I cleared off and threw away all the trash. The injustice of it still burned. 

Driving home, my mind drifted to weekend plans, and I remembered suddenly that Good Friday was in two days, followed by Easter Sunday. 

And then slowly, like sunlight rising over the edge of the horizon, it began to dawn on me. 

Two thousand years ago this week, Jesus suffered mockery, abuse, torture, and finally death at the hands of the very people he came to serve. 

But it wasn't just for those people in Jerusalem that he willingly suffered and died. It was because he knew that I would sin that he died, so that I could be right with God.
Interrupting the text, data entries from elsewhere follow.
Relaxed surfaces of Ba4Te3 (Pm-3m)

Miller indices refer to the conventional cell with roughly a = 7.0 Å. A slab's termination, or an adsorbate's site, needn't be the most stable one. Unless it was free, the lattice is the bulk crystal's, which may come from another functional.

A (100) slab (8 Ba and 6 Te atoms), relaxed in r2SCAN+rVV10 with the first 7 atoms held:
14
Lattice="6.9609 0 0 0 6.9609 0 0 0 26.2413" pbc="T T F"
Te 0 0 11.38
Ba 3.48 0 11.38
Ba 0 3.48 11.38
Ba 0 0 14.861
Te 3.48 0 14.861
Te 0 3.48 14.861
Ba 3.48 3.48 14.861
Ba 0 0 7.94
Te 3.48 0 7.912
Te 0 3.48 7.912
Ba 3.48 3.48 8.123
Ba 3.48 0 18.252
Ba 0 3.48 18.252
Te 0 0 18.42

A (310) slab (20 Ba and 15 Te atoms), relaxed in r2SCAN+rVV10 with the first 17 atoms held:
35
Lattice="6.9609 0 0 0 22.0122 0 0 0 29.0073" pbc="T T F"
Ba 0 8.805 12.302
Te 3.48 8.805 12.302
Ba 0 19.811 12.302
Te 0 5.503 13.403
Ba 3.48 5.503 13.403
Te 0 16.509 13.403
Ba 3.48 16.509 13.403
Ba 0 2.201 14.504
Te 3.48 2.201 14.504
Ba 0 13.207 14.504
Te 0 9.906 15.604
Ba 3.48 9.906 15.604
Te 0 20.912 15.604
Ba 3.48 20.912 15.604
Ba 0 6.604 16.705
Ba 0 17.61 16.705
Te 3.48 17.61 16.705
Te 3.48 21.896 7.976
Ba 0 21.87 8.074
Te 0 18.635 9.017
Ba 3.48 18.686 9.173
Te 3.48 15.347 10.126
Ba 0 15.377 10.161
Te 0 1.067 11.21
Te 0 12.089 11.218
Ba 3.48 0.786 11.258
Ba 3.48 12.152 11.415
Ba 3.48 3.294 17.723
Ba 3.48 14.423 17.826
Te 0 3.357 17.889
Te 0 14.29 17.859
Ba 0 0.04 18.792
Ba 3.48 18.813 19.877
Te 0 18.86 20.065
Ba 0 15.636 20.876

A (110) slab (12 Ba and 9 Te atoms), relaxed in r2SCAN+rVV10 with the first 10 atoms held:
21
Lattice="6.9609 0 0 0 9.8442 0 0 0 30.5663" pbc="T T F"
Ba 0 0 12.822
Ba 0 4.922 12.822
Te 3.48 4.922 12.822
Te 0 2.461 15.283
Ba 3.48 2.461 15.283
Te 0 7.383 15.283
Ba 3.48 7.383 15.283
Ba 0 0 17.744
Te 3.48 0 17.744
Ba 0 4.922 17.744
Te 3.48 0 7.98
Ba 0 0 8.083
Te 0 2.44 10.387
Te 0 7.404 10.387
Ba 3.48 2.291 10.503
Ba 3.48 7.553 10.503
Ba 3.48 2.401 20.147
Ba 3.48 7.443 20.147
Te 0 2.484 20.239
Te 0 7.36 20.239
Ba 0 0 22.41

A (310) slab (20 Ba and 15 Te atoms), relaxed in r2SCAN+rVV10 with the first 11 atoms held:
35
Lattice="6.9609 0 0 0 22.0122 0 0 0 26.8061" pbc="T T F"
Te 0 9.906 12.302
Ba 3.48 9.906 12.302
Te 0 20.912 12.302
Ba 3.48 20.912 12.302
Ba 0 6.604 13.403
Ba 0 17.61 13.403
Te 3.48 17.61 13.403
Te 0 3.302 14.504
Ba 3.48 3.302 14.504
Te 0 14.308 14.504
Ba 3.48 14.308 14.504
Te 0 0.816 7.858
Ba 3.48 0.629 8.088
Ba 0 8.662 9.097
Te 3.48 8.791 9.051
Ba 0 19.722 9.127
Te 0 16.404 10.04
Te 0 5.518 10.12
Ba 3.48 16.527 10.187
Ba 3.48 5.638 10.366
Ba 0 2.19 11.066
Te 3.48 2.203 11.127
Ba 0 13.26 11.296
Ba 0 10.944 15.565
Te 3.48 11.023 15.615
Ba 0 0.006 15.701
Ba 3.48 7.668 16.439
Ba 3.48 18.674 16.626
Te 0 7.727 16.694
Te 0 18.711 16.728
Ba 0 15.574 17.628
Ba 0 4.432 17.764
Te 3.48 4.475 17.762
Ba 3.48 1.247 18.688
Te 0 1.213 18.902

A (110) slab (12 Ba and 9 Te atoms), relaxed in r2SCAN+rVV10:
21
Lattice="6.9609 0 0 0 9.8442 0 0 0 30.5663" pbc="T T F"
Te 0 7.488 7.95
Ba 3.48 7.563 8.267
Te 3.48 4.928 10.348
Ba 0 5.024 10.349
Ba 0 9.696 10.481
Ba 3.48 2.385 12.693
Te 0 2.457 12.734
Te 0 7.319 12.895
Ba 3.48 7.305 12.916
Ba 0 0.018 15.283
Te 3.48 0.032 15.283
Ba 0 4.824 15.283
Te 0 7.319 17.672
Ba 3.48 7.305 17.65
Te 0 2.457 17.832
Ba 3.48 2.385 17.874
Ba 0 9.696 20.086
Te 3.48 4.928 20.218
Ba 0 5.024 20.217
Ba 3.48 7.563 22.299
Te 0 7.488 22.616

A (320) slab (24 Ba and 18 Te atoms), relaxed in r2SCAN+rVV10 with the first 21 atoms held:
42
Lattice="6.9609 0 0 0 25.0978 0 0 0 30.2795" pbc="T T F"
Te 0 0.965 12.727
Ba 3.48 0.965 12.727
Ba 0 13.514 12.727
Te 3.48 13.514 12.727
Te 0 5.792 13.692
Ba 3.48 5.792 13.692
Ba 0 18.341 13.692
Te 0 10.618 14.657
Ba 3.48 10.618 14.657
Ba 0 23.167 14.657
Te 3.48 23.167 14.657
Ba 0 2.896 15.622
Te 0 15.445 15.622
Ba 3.48 15.445 15.622
Ba 0 7.722 16.588
Te 3.48 7.722 16.588
Te 0 20.271 16.588
Ba 3.48 20.271 16.588
Te 0 0 17.553
Ba 3.48 0 17.553
Ba 0 12.549 17.553
Te 0 1.73 7.976
Ba 3.48 1.633 8.239
Te 0 11.511 9.913
Ba 0 24.082 9.947
Ba 3.48 11.378 10.141
Ba 0 3.738 10.768
Te 3.48 3.86 10.773
Te 0 21.13 11.731
Ba 0 8.751 11.836
Ba 3.48 21.282 11.838
Ba 3.48 4.722 18.311
Te 0 4.839 18.499
Ba 0 17.281 18.5
Te 3.48 17.378 18.529
Ba 0 22.302 19.425
Ba 3.48 14.393 20.078
Ba 0 1.93 20.413
Te 3.48 1.972 20.435
Te 0 14.38 20.363
Ba 3.48 24.093 21.999
Te 0 24.097 22.267

A (210) slab (16 Ba and 12 Te atoms), relaxed in r2SCAN+rVV10 with the first 14 atoms held:
28
Lattice="6.9609 0 0 0 15.565 0 0 0 26.6955" pbc="T T F"
Te 0 1.556 11.013
Ba 3.48 1.556 11.013
Ba 0 9.339 11.013
Te 3.48 9.339 11.013
Te 0 6.226 12.569
Ba 3.48 6.226 12.569
Ba 0 14.008 12.569
Ba 0 3.113 14.126
Te 3.48 3.113 14.126
Te 0 10.895 14.126
Ba 3.48 10.895 14.126
Te 0 0 15.682
Ba 3.48 0 15.682
Ba 0 7.782 15.682
Te 0 7.621 7.937
Ba 0 15.426 8.035
Te 3.48 15.547 7.965
Ba 3.48 7.459 8.17
Te 0 12.46 9.503
Ba 0 4.718 9.573
Ba 3.48 12.608 9.698
Ba 3.48 4.62 17.154
Te 0 4.679 17.248
Ba 0 12.365 17.193
Te 3.48 12.482 17.228
Ba 3.48 9.388 18.526
Ba 0 1.699 18.584
Te 0 9.356 18.743

Relaxed surfaces of SiMoGe (P4/nmm)

Miller indices refer to the conventional cell with roughly a = 3.3 Å, c = 8.0 Å. A slab's termination, or an adsorbate's site, needn't be the most stable one. Unless it was free, the lattice is the bulk crystal's, which may come from another functional.

A (001) slab (4 Ge, 4 Mo and 4 Si atoms), relaxed in RPBE:
12
Lattice="3.2912 0 0 0 3.2912 0 0 0 29.3368" pbc="T T F"
Ge 0.823 0.823 7.275
Mo 2.468 2.468 8.678
Si 0.823 0.823 9.92
Si 2.468 2.468 11.232
Mo 0.823 0.823 12.543
Ge 2.468 2.468 13.895
Ge 0.823 0.823 15.442
Mo 2.468 2.468 16.794
Si 0.823 0.823 18.105
Si 2.468 2.468 19.417
Mo 0.823 0.823 20.659
Ge 2.468 2.468 22.062

A (001) slab with H added as an adsorbate (16 Ge, 1 H, 16 Mo and 16 Si atoms), relaxed in RPBE with the first 24 atoms held:
49
Lattice="6.5823 0 0 0 6.5823 0 0 0 29.3368" pbc="T T F"
Ge 0.823 0.823 6.025
Ge 4.114 0.823 6.025
Ge 0.823 4.114 6.025
Ge 4.114 4.114 6.025
Mo 2.468 2.468 7.428
Mo 5.76 2.468 7.428
Mo 2.468 5.76 7.428
Mo 5.76 5.76 7.428
Si 0.823 0.823 8.67
Si 4.114 0.823 8.67
Si 0.823 4.114 8.67
Si 4.114 4.114 8.67
Si 2.468 2.468 9.982
Si 5.76 2.468 9.982
Si 2.468 5.76 9.982
Si 5.76 5.76 9.982
Mo 0.823 0.823 11.293
Mo 4.114 0.823 11.293
Mo 0.823 4.114 11.293
Mo 4.114 4.114 11.293
Ge 2.468 2.468 12.645
Ge 5.76 2.468 12.645
Ge 2.468 5.76 12.645
Ge 5.76 5.76 12.645
Ge 0.822 0.822 14.192
Ge 4.115 0.822 14.192
Ge 0.822 4.115 14.192
Ge 4.115 4.115 14.192
Mo 2.468 2.468 15.528
Mo 5.76 2.468 15.546
Mo 2.468 5.76 15.546
Mo 5.76 5.76 15.552
Si 0.826 0.826 16.853
Si 4.111 0.826 16.853
Si 0.826 4.111 16.853
Si 4.111 4.111 16.853
Si 2.468 2.468 18.13
Si 5.76 2.468 18.193
Si 2.468 5.76 18.193
Si 5.76 5.76 18.155
Mo 0.835 0.835 19.415
Mo 4.101 0.835 19.415
Mo 0.835 4.101 19.415
Mo 4.101 4.101 19.415
Ge 5.76 5.76 20.747
Ge 2.468 2.468 20.83
Ge 5.76 2.468 20.894
Ge 2.468 5.76 20.894
H 2.468 2.468 22.398

A (001) slab with H added as an adsorbate (16 Ge, 1 H, 16 Mo and 16 Si atoms), relaxed in RPBE with the first 24 atoms held:
49
Lattice="6.5823 0 0 0 6.5823 0 0 0 29.3368" pbc="T T F"
Ge 0.823 0.823 6.025
Ge 4.114 0.823 6.025
Ge 0.823 4.114 6.025
Ge 4.114 4.114 6.025
Mo 2.468 2.468 7.428
Mo 5.76 2.468 7.428
Mo 2.468 5.76 7.428
Mo 5.76 5.76 7.428
Si 0.823 0.823 8.67
Si 4.114 0.823 8.67
Si 0.823 4.114 8.67
Si 4.114 4.114 8.67
Si 2.468 2.468 9.982
Si 5.76 2.468 9.982
Si 2.468 5.76 9.982
Si 5.76 5.76 9.982
Mo 0.823 0.823 11.293
Mo 4.114 0.823 11.293
Mo 0.823 4.114 11.293
Mo 4.114 4.114 11.293
Ge 2.468 2.468 12.645
Ge 5.76 2.468 12.645
Ge 2.468 5.76 12.645
Ge 5.76 5.76 12.645
Ge 0.823 0.823 14.187
Ge 4.114 0.823 14.194
Ge 0.823 4.114 14.194
Ge 4.114 4.114 14.192
Mo 2.466 2.466 15.54
Mo 5.761 2.466 15.54
Mo 2.466 5.761 15.54
Mo 5.761 5.761 15.54
Si 0.823 0.823 16.836
Si 4.114 0.823 16.861
Si 0.823 4.114 16.861
Si 4.114 4.114 16.855
Si 2.463 2.463 18.176
Si 5.764 2.463 18.176
Si 2.463 5.764 18.176
Si 5.764 5.764 18.176
Mo 0.823 0.823 19.436
Mo 4.114 4.114 19.351
Mo 4.114 0.823 19.454
Mo 0.823 4.114 19.454
Ge 2.473 2.473 20.838
Ge 5.755 2.473 20.838
Ge 2.473 5.755 20.838
Ge 5.755 5.755 20.838
H 0.823 0.823 21.219

A (001) slab with Cl added as an adsorbate (1 Cl, 16 Ge, 16 Mo and 16 Si atoms), relaxed in RPBE with the first 24 atoms held:
49
Lattice="6.5823 0 0 0 6.5823 0 0 0 29.3368" pbc="T T F"
Ge 0.823 0.823 6.025
Ge 4.114 0.823 6.025
Ge 0.823 4.114 6.025
Ge 4.114 4.114 6.025
Mo 2.468 2.468 7.428
Mo 5.76 2.468 7.428
Mo 2.468 5.76 7.428
Mo 5.76 5.76 7.428
Si 0.823 0.823 8.67
Si 4.114 0.823 8.67
Si 0.823 4.114 8.67
Si 4.114 4.114 8.67
Si 2.468 2.468 9.982
Si 5.76 2.468 9.982
Si 2.468 5.76 9.982
Si 5.76 5.76 9.982
Mo 0.823 0.823 11.293
Mo 4.114 0.823 11.293
Mo 0.823 4.114 11.293
Mo 4.114 4.114 11.293
Ge 2.468 2.468 12.645
Ge 5.76 2.468 12.645
Ge 2.468 5.76 12.645
Ge 5.76 5.76 12.645
Ge 0.822 0.822 14.19
Ge 4.114 0.822 14.19
Ge 0.822 4.114 14.19
Ge 4.114 4.114 14.19
Mo 2.468 2.468 15.528
Mo 5.759 2.468 15.543
Mo 2.468 5.759 15.543
Mo 5.759 5.759 15.545
Si 0.824 0.824 16.851
Si 4.112 0.824 16.851
Si 0.824 4.112 16.851
Si 4.112 4.112 16.851
Si 2.468 2.468 18.12
Si 5.759 5.759 18.143
Si 5.759 2.468 18.202
Si 2.468 5.759 18.202
Mo 0.832 0.832 19.409
Mo 4.104 0.832 19.409
Mo 0.832 4.104 19.409
Mo 4.104 4.104 19.409
Ge 5.759 5.759 20.719
Ge 2.468 2.468 20.801
Ge 5.76 2.468 20.934
Ge 2.468 5.76 20.934
Cl 2.466 2.466 23.056

Relaxed structures: ScMnAl

One point defect at a time was put into ScMnAl: Sc-on-Al antisite; Mn-on-Al antisite; Sc-on-Mn antisite. The perfect cell has 36 atoms. Its lattice was held, and the atoms relaxed.

ScMnAl (Imma), relaxed in r2SCAN:
{"group": "Imma", "cell": {"a": 4.992, "b": 5.223, "c": 7.172}, "sites": [["Al", "4a", 0, 0, 0], ["Mn", "4d", 0.25, 0.25, 0.75], ["Sc", "4e", 0, 0.25, 0.3854]]}

ScMnAl (Imma), relaxed in PBEsol:
{"group": "Imma", "cell": {"a": 4.961, "b": 5.227, "c": 7.072}, "sites": [["Al", "4a", 0, 0, 0], ["Mn", "4c", 0.25, 0.25, 0.25], ["Sc", "4e", 0, 0.25, 0.6133]]}

A neutral Sc-on-Al antisite in ScMnAl (Imma), 36-atom cell, spin-polarized, relaxed in r2SCAN:
{"group": "C2/m", "cell": {"a": 8.873, "b": 14.975, "c": 8.873, "beta": 107.87}, "sites": [["Al", "2d", 0, 0.5, 0.5], ["Al", "4g", 0, 0.3333, 0], ["Al", "4h", 0, 0.1681, 0.5], ["Al", "4i", 0.2436, 0.5, 0.7434], ["Al", "8j", 0.2492, 0.1661, 0.75], ["Mn", "8j", 0.0006, 0.2504, 0.7511], ["Mn", "8j", 0.0033, 0.4163, 0.2509], ["Mn", "8j", 0.0033, 0.0844, 0.2531], ["Sc", "2a", 0, 0, 0], ["Sc", "4i", 0.178, 0.5, 0.0641], ["Sc", "4i", 0.1833, 0, 0.5642], ["Sc", "8j", 0.1849, 0.333, 0.5627], ["Sc", "8j", 0.1913, 0.1701, 0.0671]]}

A neutral Sc-on-Al antisite in ScMnAl (Imma), 36-atom cell, spin-polarized, relaxed in PBEsol (doubtful):
{"group": "C2/m", "cell": {"a": 8.794, "b": 14.884, "c": 8.794, "beta": 107.06}, "sites": [["Al", "2d", 0, 0.5, 0.5], ["Al", "4g", 0, 0.3336, 0], ["Al", "4h", 0, 0.1668, 0.5], ["Al", "4i", 0.2407, 0.5, 0.7485], ["Al", "8j", 0.2441, 0.1653, 0.7519], ["Mn", "8j", 0.0005, 0.2549, 0.7476], ["Mn", "8j", 0.0008, 0.4093, 0.2545], ["Mn", "8j", 0.0025, 0.0743, 0.2613], ["Sc", "2a", 0, 0, 0], ["Sc", "4i", 0.1782, 0.5, 0.0712], ["Sc", "4i", 0.1841, 0, 0.5663], ["Sc", "8j", 0.1828, 0.3333, 0.5651], ["Sc", "8j", 0.1872, 0.1691, 0.0724]]}

A neutral Mn-on-Al antisite in ScMnAl (Imma), 36-atom cell, spin-polarized, relaxed in r2SCAN:
{"group": "C2/m", "cell": {"a": 8.873, "b": 14.975, "c": 8.873, "beta": 107.87}, "sites": [["Al", "2d", 0, 0.5, 0.5], ["Al", "4g", 0, 0.3344, 0], ["Al", "4h", 0, 0.1663, 0.5], ["Al", "4i", 0.2483, 0, 0.2456], ["Al", "8j", 0.2484, 0.3333, 0.2511], ["Mn", "2a", 0, 0, 0], ["Mn", "8j", 0.0008, 0.4175, 0.251], ["Mn", "8j", 0.001, 0.083, 0.7529], ["Mn", "8j", 0.0025, 0.2511, 0.7498], ["Sc", "4i", 0.1845, 0, 0.5622], ["Sc", "4i", 0.1886, 0.5, 0.0665], ["Sc", "8j", 0.1834, 0.1664, 0.0613], ["Sc", "8j", 0.1842, 0.3337, 0.5638]]}

A neutral Mn-on-Al antisite in ScMnAl (Imma), 36-atom cell, spin-polarized, relaxed in PBEsol (doubtful):
{"group": "C2/m", "cell": {"a": 8.794, "b": 14.884, "c": 8.794, "beta": 107.06}, "sites": [["Al", "2d", 0, 0.5, 0.5], ["Al", "4g", 0, 0.3353, 0], ["Al", "4h", 0, 0.1638, 0.5], ["Al", "4i", 0.2456, 0, 0.2411], ["Al", "8j", 0.2453, 0.3344, 0.2529], ["Mn", "2a", 0, 0, 0], ["Mn", "8j", 0.0018, 0.2407, 0.246], ["Mn", "8j", 0.0031, 0.0821, 0.761], ["Mn", "8j", 0.0045, 0.4267, 0.2481], ["Sc", "4i", 0.1831, 0, 0.5664], ["Sc", "4i", 0.1868, 0.5, 0.066], ["Sc", "8j", 0.1804, 0.1638, 0.063], ["Sc", "8j", 0.1814, 0.3333, 0.5709]]}

A neutral Sc-on-Mn antisite in ScMnAl (Imma), 36-atom cell, spin-polarized, relaxed in r2SCAN:
36
Lattice="7.4874 2.6116 -3.5861 -7.4874 2.6116 -3.5861 0 5.2233 7.1722" pbc="T T T"
Sc -0.022 3.852 -4.424
Al -2.506 2.613 -3.568
Al -2.496 5.223 -3.586
Al 2.562 5.193 -3.495
Sc -0.028 6.527 -2.642
Sc -6.24 3.917 -1.793
Mn -3.723 3.921 -1.765
Mn -1.267 3.948 -1.809
Mn 1.248 3.917 -1.793
Mn 3.763 3.887 -1.777
Mn 6.219 3.914 -1.821
Sc -2.523 1.306 -0.877
Sc 2.524 1.308 -0.944
Sc -2.498 6.527 -0.867
Sc 2.509 6.525 -0.858
Al -0.066 2.642 -0.091
Al -0.011 5.231 0.001
Al 5.002 5.222 -0.018
Al -0.018 7.829 -0.003
Al -4.92 5.256 0.092
Sc 2.518 3.983 0.838
Sc 2.508 9.07 0.837
Sc -2.469 3.917 0.877
Sc -2.494 9.142 0.867
Mn -6.24 6.529 1.793
Mn -1.248 6.533 1.807
Mn 1.248 6.529 1.793
Mn 3.744 6.525 1.78
Mn 6.211 6.501 1.771
Mn -3.715 6.557 1.815
Sc -0.012 3.988 2.749
Al 7.416 7.803 3.494
Al -2.496 5.223 3.586
Al 2.513 5.229 3.589
Al 2.506 7.827 3.585
Sc -0.013 6.533 4.444

A neutral Sc-on-Mn antisite in ScMnAl (Imma), 36-atom cell, spin-polarized, relaxed in PBEsol (doubtful):
36
Lattice="7.4422 2.6137 -3.5361 -7.4422 2.6137 -3.5361 0 5.2274 7.0722" pbc="T T T"
Sc -0.031 3.851 -4.314
Al -2.501 2.615 -3.513
Al -2.481 5.227 -3.536
Al 2.587 5.195 -3.424
Sc -0.054 6.523 -2.613
Mn 6.036 3.911 -1.876
Sc -6.202 3.921 -1.768
Mn 1.24 3.921 -1.768
Mn 3.875 3.874 -1.799
Mn -3.555 3.93 -1.661
Mn -1.394 3.967 -1.737
Sc -2.514 1.299 -0.856
Sc 2.535 1.318 -0.923
Sc -2.49 6.541 -0.816
Sc 2.484 6.527 -0.796
Al -0.106 2.646 -0.112
Al -0.023 5.229 0.01
Al 4.982 5.226 -0.023
Al -0.027 7.839 0.005
Al -4.853 5.262 0.114
Sc 2.512 3.99 0.778
Sc -2.472 9.141 0.816
Sc 2.498 9.076 0.77
Sc -2.448 3.928 0.856
Mn -3.555 6.578 1.741
Mn -6.202 6.534 1.768
Mn -1.313 6.545 1.759
Mn 1.24 6.534 1.768
Mn 3.794 6.523 1.777
Mn 6.036 6.49 1.795
Sc -0.017 3.992 2.766
Al 7.334 7.807 3.422
Al -2.481 5.227 3.536
Al 2.507 5.229 3.531
Al 2.504 7.839 3.526
Sc -0.003 6.542 4.332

He was despised and rejected by mankind,
a man of suffering, and familiar with pain.
Like one from whom people hide their faces
he was despised, and we held him in low esteem.
Surely he took up our pain
and bore our suffering,
yet we considered him punished by God,
stricken by him, and afflicted.
But he was pierced for our transgressions,
he was crushed for our iniquities;
the punishment that brought us peace was on him,
and by his wounds we are healed.
We all, like sheep, have gone astray,
each of us has turned to our own way;
and the Lord has laid on him
the iniquity of us all.
Isaiah 53:4-6

Friend, sometimes we will be despised. We may actually suffer at the hands of those we're trying to help.

But thank God, we have a savior who knows what it is to suffer. And he modeled for us servant leadership, and true love. And when he calls us to love the unlovely, he's already shown us what that looks like.

Because he first loved us, when we were still sinners, trash and all.